Temple of Amenophis son of Hapu

Ground Plan of the Temple of Amenophis Son of Hapu on the West Bank at Luxor, Egypt

Probably, one of the better of the smaller temples in the area is that of a non-royal high court official who lived during the time of Amenhotep III. He was also named Amenhotep (or Amenophis, Greek), and he was responsible for the construction of his king's great mortuary temple as well as other building projects including Soleb in Lower Nubia.
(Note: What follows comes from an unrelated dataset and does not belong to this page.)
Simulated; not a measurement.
{"formula": "Ca6Pd2Au", "space_group": "Immm", "property": "relaxed structure and formation energy", "method": {"name": "r²SCAN", "program": "dft", "known_error": "On alloys and other crystals with few anions or none in our tests, it missed measured formation enthalpies by 0.05 eV per atom and volumes by 1.5% on average. Its competing phases and elements may have used any of our builds. Put on one zero, their energies agreed within 0.13 meV per atom in nine of ten, but about one magnetic run in fifty ended in another state."}, "notes": ["A learned potential took the relaxation's first steps, and DFT finished it. No distortion of lower symmetry was looked for, except any that an order of spins or orbitals brings, so the crystal may be unstable against one.", "The values with spin–orbit coupling rest on a further run, with no atom moved. All the others leave it out.", "The hull is built from a list of measured and predicted phases of these elements, in the same method. Most of those were relaxed by a learned potential and then loosely by DFT, which in a few left the potential's cell as it was.", "In our tests the cohesive energies of 22 transition metals missed by 0.4 eV per atom on average, and a compound carries its elements' errors in proportion.", "The states at the Fermi level are averaged over about 0.1 eV.", "A label such as Ca1 counts that element's sites, in the structure's order.", "The formation energy is relative to fcc Ca, fcc Pd (ferromagnetic in r²SCAN, unlike the real metal; the moments lower that metal by about 10 meV per Pd atom) and fcc Au.", "Our list of phases has no other structure of this formula, so none was compared."], "structure": {"cell": {"a": 9.564, "b": 9.963, "c": 10.737}, "sites": [["Ca", "8l", 0, 0.3121, 0.2456], ["Ca", "8m", 0.1818, 0, 0.1581], ["Ca", "8n", 0.2823, 0.327, 0], ["Pd", "4g", 0, 0.1909, 0], ["Pd", "4i", 0, 0, 0.3716], ["Au", "2b", 0, 0.5, 0.5], ["Au", "2d", 0.5, 0, 0.5]], "relaxed_in": "r²SCAN", "before_relaxation": {"source": "a calculated one from the Alexandria database", "space_group": "Immm", "cell": {"a": 9.544, "b": 9.977, "c": 10.837}, "sites": [["Ca", "8l", 0, 0.3089, 0.2418], ["Ca", "8m", 0.1871, 0, 0.1608], ["Ca", "8n", 0.2828, 0.3247, 0], ["Pd", "4g", 0, 0.1759, 0], ["Pd", "4i", 0, 0, 0.3709], ["Au", "2b", 0, 0.5, 0.5], ["Au", "2d", 0.5, 0, 0.5]]}}, "values": {"formation_energy_eV_per_atom": -0.523, "energy_above_hull_meV_per_atom": 55, "cohesive_energy_eV_per_atom": 3.2, "band_gap_eV": 0.0, "states_at_fermi_level_per_eV_per_atom": 0.59, "unenhanced_sommerfeld_coefficient_mJ_per_K2_per_mol_of_atoms": 1.4, "density_g_per_cm3": 4.22, "volume_Å3_per_atom": 28.42, "magnetic_order": "none", "formation_energy_with_spin_orbit_eV_per_atom": -0.523, "band_gap_with_spin_orbit_eV": 0.0, "states_at_fermi_level_with_spin_orbit_per_eV_per_atom": 0.59, "dimensions_of_bonding": 3, "is_polar": false, "nearest_neighbours_Å": {"Pd–Pd": 2.76, "Ca–Pd": 2.88, "Pd–Au": 3.08, "Ca–Au": 3.2}, "neighbours": {"Ca1": "2 Pd at 2.90 and 3.39 Å, 2 Au at 3.23 and 3.31 Å and 9 Ca at 3.68 to 3.78 Å", "Ca2": "3 Pd (1 at 2.88 and 2 at 3.09 Å), 8 Ca at 3.39 to 3.80 Å and 1 Au at 3.48 Å", "Ca3": "3 Pd (1 at 3.02 and 2 at 3.03 Å), 2 Au at 3.20 and 3.87 Å and 7 Ca at 3.45 to 3.80 Å", "Pd1": "8 Ca (2 at 2.90, 2 at 3.02 and 4 at 3.09 Å) and 1 Au at 3.08 Å", "Pd2": "1 Pd at 2.76 Å and 8 Ca (2 at 2.88, 4 at 3.03 and 2 at 3.39 Å)", "Au1": "12 Ca (4 at 3.31, 4 at 3.48 and 4 at 3.87 Å) [icosahedron]", "Au2": "2 Pd at 3.08 Å and 8 Ca (4 at 3.20 and 4 at 3.23 Å)"}, "lowest_mixture_of_other_formulas": [{"formula": "Ca5Pd2Au", "space_group": "I4/mcm", "share_of_atoms": 0.533, "formation_energy_eV_per_atom": -0.635, "structure_is_from": "Alexandria"}, {"formula": "Ca5Pd2", "space_group": "C2/c", "share_of_atoms": 0.311, "formation_energy_eV_per_atom": -0.484, "structure_is_from": "the Materials Project"}, {"formula": "Ca5Au2", "space_group": "C2/c", "share_of_atoms": 0.156, "formation_energy_eV_per_atom": -0.573, "structure_is_from": "the Materials Project"}], "energy_above_that_mixture_meV_per_atom": 55}, "notes_on_the_results": {"notes": ["No lower state came from starting with parallel or opposed spins. The first, coarse run had moments, which died in the relaxation."]}, "run_times": {"relaxation_and_ground_state": ["The learned potential PET-MAD, first guess at the structure, which DFT may not use (18 atoms): 9 s on 4 vCPUs (AMD EPYC).", "r²SCAN single point, 2 runs (18 atoms): 29 s (72 k-points, light settings) and 70 s (3×3×3 k-mesh, spin-polarised) on 4 vCPUs (Intel Xeon).", "r²SCAN single point, 10 runs (18 atoms): from 12 s to 76 s (both of those: 72 k-points, spin-polarised, light settings) on 16 vCPUs (Intel Xeon), summing to 5.4 min.", "r²SCAN relaxation, 2 runs (18 atoms, 96 k-points, spin-polarised, 7 steps): 83 s each on 16 vCPUs (Intel Xeon).", "r²SCAN single point with band energies (18 atoms, 96 k-points, bands at 95 k-points): 51 s on 16 vCPUs (Intel Xeon).", "r²SCAN single point with density of states (18 atoms, 45 k-points, 360-point k-mesh for the density of states): 27 s on 16 vCPUs (Intel Xeon).", "r²SCAN+SOC single point with density of states (18 atoms, 45 k-points, 360-point k-mesh for the density of states): 1.9 min on 16 vCPUs (Intel Xeon).", "Together these used 3.2 vCPU-hours."]}}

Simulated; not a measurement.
{"formula": "NpAmO3", "space_group": "Pnma", "property": "electric field gradients and quadrupole couplings", "method": {"name": "r²SCAN+U (U = 1 eV on Np)", "program": "dft", "known_error": "In our tests on 74 crystals, none a known magnet or with a U, 83 quadrupole couplings lay typically 10% from the measured ones, but small ones can be far off, and in four salts with nearly degenerate d orbitals Fe's Mössbauer splittings were mostly 1.6 to 3 times too large."}, "notes": ["The gradients are for atoms at rest. Vzz is the tensor's principal value of largest size. A coupling is the size of eQVzz/h, for the isotope's tabulated quadrupole moment Q (Stone, IAEA, INDC(NDS)-0833, 2021). A site's number counts its element's sites in the structure's order.", "Spin–orbit coupling is left out, which can move the gradients at and beside Np and Am. In our tests it moved some heavy elements' by next to nothing, and Bi's in Bi₂Se₃ by over half.", "The gradients are those of the magnetic state, whose order, uneven filling of the orbitals or slight distortion can give a site a gradient or an asymmetry that the structure's symmetry forbids. Where it makes a site's atoms differ, the largest is given. An NQR line leaves out the hyperfine field of that order, which would split it.", "The remaining notes are on the crystal's structure and ground state.", "Nearly all the compounds of Am from which the hull is built are copies of like elements' compounds, so a missing competing phase is likelier than usual.", "A partly filled 5f shell has several states in r²SCAN, and a calculation can end in one that is up to 0.1 eV per atom above the lowest, with another gap and another ranking of the magnetic orders. In our tests against measurement, r²SCAN bound trivalent americium too weakly, by about 0.8 eV for each Am atom, and tetravalent by 0.4. So it can make americium divalent where it really isn't.", "The ground state's moments on neptunium and americium are the spins alone, without the orbital moments that spin–orbit coupling brings. The real moments on neptunium and americium, and their order, may be quite different, or they may vanish.", "r²SCAN puts the filled 5f levels of americium too high and the empty ones too low, so the real gap may be much wider than r²SCAN's, as it was by 1.5 to 2 eV in our tests of three dioxides.", "With spin–orbit coupling a gap in r²SCAN+U is usually too narrow, so it needn't be nearer the real one than the gap without.", "r²SCAN+U can choose the wrong magnetic order, or give one to a crystal that really has none."], "caution": "Some of these results are doubtful; see the notes after them.", "values": {"sites": {"Np": {"Vzz_1e21_V_per_m2": null}, "Am": {"Vzz_1e21_V_per_m2": null}, "O1": {"Vzz_1e21_V_per_m2": 0.46, "asymmetry": 0.74, "Vzz_axis": "at 86° to its shortest bond (to Np)", "isotope": "17O", "quadrupole_coupling_size_MHz": 0.283, "highest_NQR_line_MHz": 0.078}, "O2": {"Vzz_1e21_V_per_m2": 1.81, "asymmetry": 0.15, "Vzz_axis": "at 85° to its shortest bond (to Np)", "isotope": "17O", "quadrupole_coupling_size_MHz": 1.12, "highest_NQR_line_MHz": 0.334}}}, "structure": {"cell": {"a": 6.142, "b": 8.595, "c": 5.95}, "sites": [["Np", "4a", 0, 0, 0], ["Am", "4c", 0.0511, 0.25, 0.4794], ["O", "4c", 0.4474, 0.25, 0.629], ["O", "8d", 0.1993, 0.5705, 0.6975]], "relaxed_in": "r²SCAN+U (U = 1 eV on Np)", "starting_structure": "a guess, made by putting other elements into another crystal's structure, with its cell estimated from like compounds, by learned potentials and a fit to DFT's volumes"}, "ground_state": {"method": "r²SCAN+U", "program": "dft", "energy_above_hull_meV_per_atom": 22, "magnetic_order": "ferromagnetic"}, "notes_on_the_results": {"notes": ["In 10²¹ V/m², Vzz comes out as +16.0 (asymmetry 0.54) at Np and −33.5 (asymmetry 0.82) at Am. That isn't given as a value, since the f shell may be partly filled, and this calculation can't be relied on for which of its orbitals are filled.", "By Löwdin's projections, O1's p orbital along the axis of Vzz holds 1.63 electrons, and the two across it 1.62 each on average; O2's p orbital along the axis of Vzz holds 1.62 electrons, and the two across it 1.62 each on average. These counts move charge from anions to cations, so they compare only between sites with like neighbours, and to about 0.03 electron. In our tests an imbalance of under 0.2 electron followed the gradient poorly.", "Where the asymmetry is near 1, Vzz's sign and axis say little.", "The remaining notes are on the crystal's structure and ground state.", "The electrons with a U may settle in several states, and this is the lowest that a search found in this cell."]}, "run_times": {"this_property": ["r²SCAN+U single point with electric field gradients (20 atoms, 144 k-points, spin-polarised): 2.0 min on 16 vCPUs (Intel Xeon).", "r²SCAN+U single point (20 atoms, 144 k-points, spin-polarised): 49 s on 16 vCPUs (AMD EPYC).", "Together these used 45 vCPU-minutes."]}}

Being granted the honor of his own mortuary temple undoubtedly reflects the great status he had before Amenhotep III. Few were granted such favors. His mortuary temple lies just behind and a little to the west of his king's mortuary temple.

While Amenophis' mortuary temple may be tiny compared to that of Amenhotep III's it was well designed with splendid construction. It is the largest of the West Bank's private temples, and is just as large as, for example, the temple of Tuthmosis III at Gurna. In fact, it was much larger than the nearby temple of Tuthmosis II.

This temple's facade consisted of large pylons through which one accessed a large, tree lined court basin surrounded by a pillared portico. at the rear of the court was a second set of pylons that communicated with the inner areas of the temple. This section of the temple consisted of a columned court with many small chambers, laid out in with almost perfect symmetry. The cult of this official was considerable, outlasting many royal cults. A degree in the 21st Dynasty relating to this temple indicates that his cult was still flourishing after some 300 years. In fact, he was not only worshipped in this temple, but also had chapels in the Temple of Hatshepsut at Deir el-Bahri, and in the Ptolemaic (Greek) temple of Hathor at Deir el-Medina.Apparently, he was officially deified during the Ptolemaic era, so his cult may have lasted for a very long time indeed.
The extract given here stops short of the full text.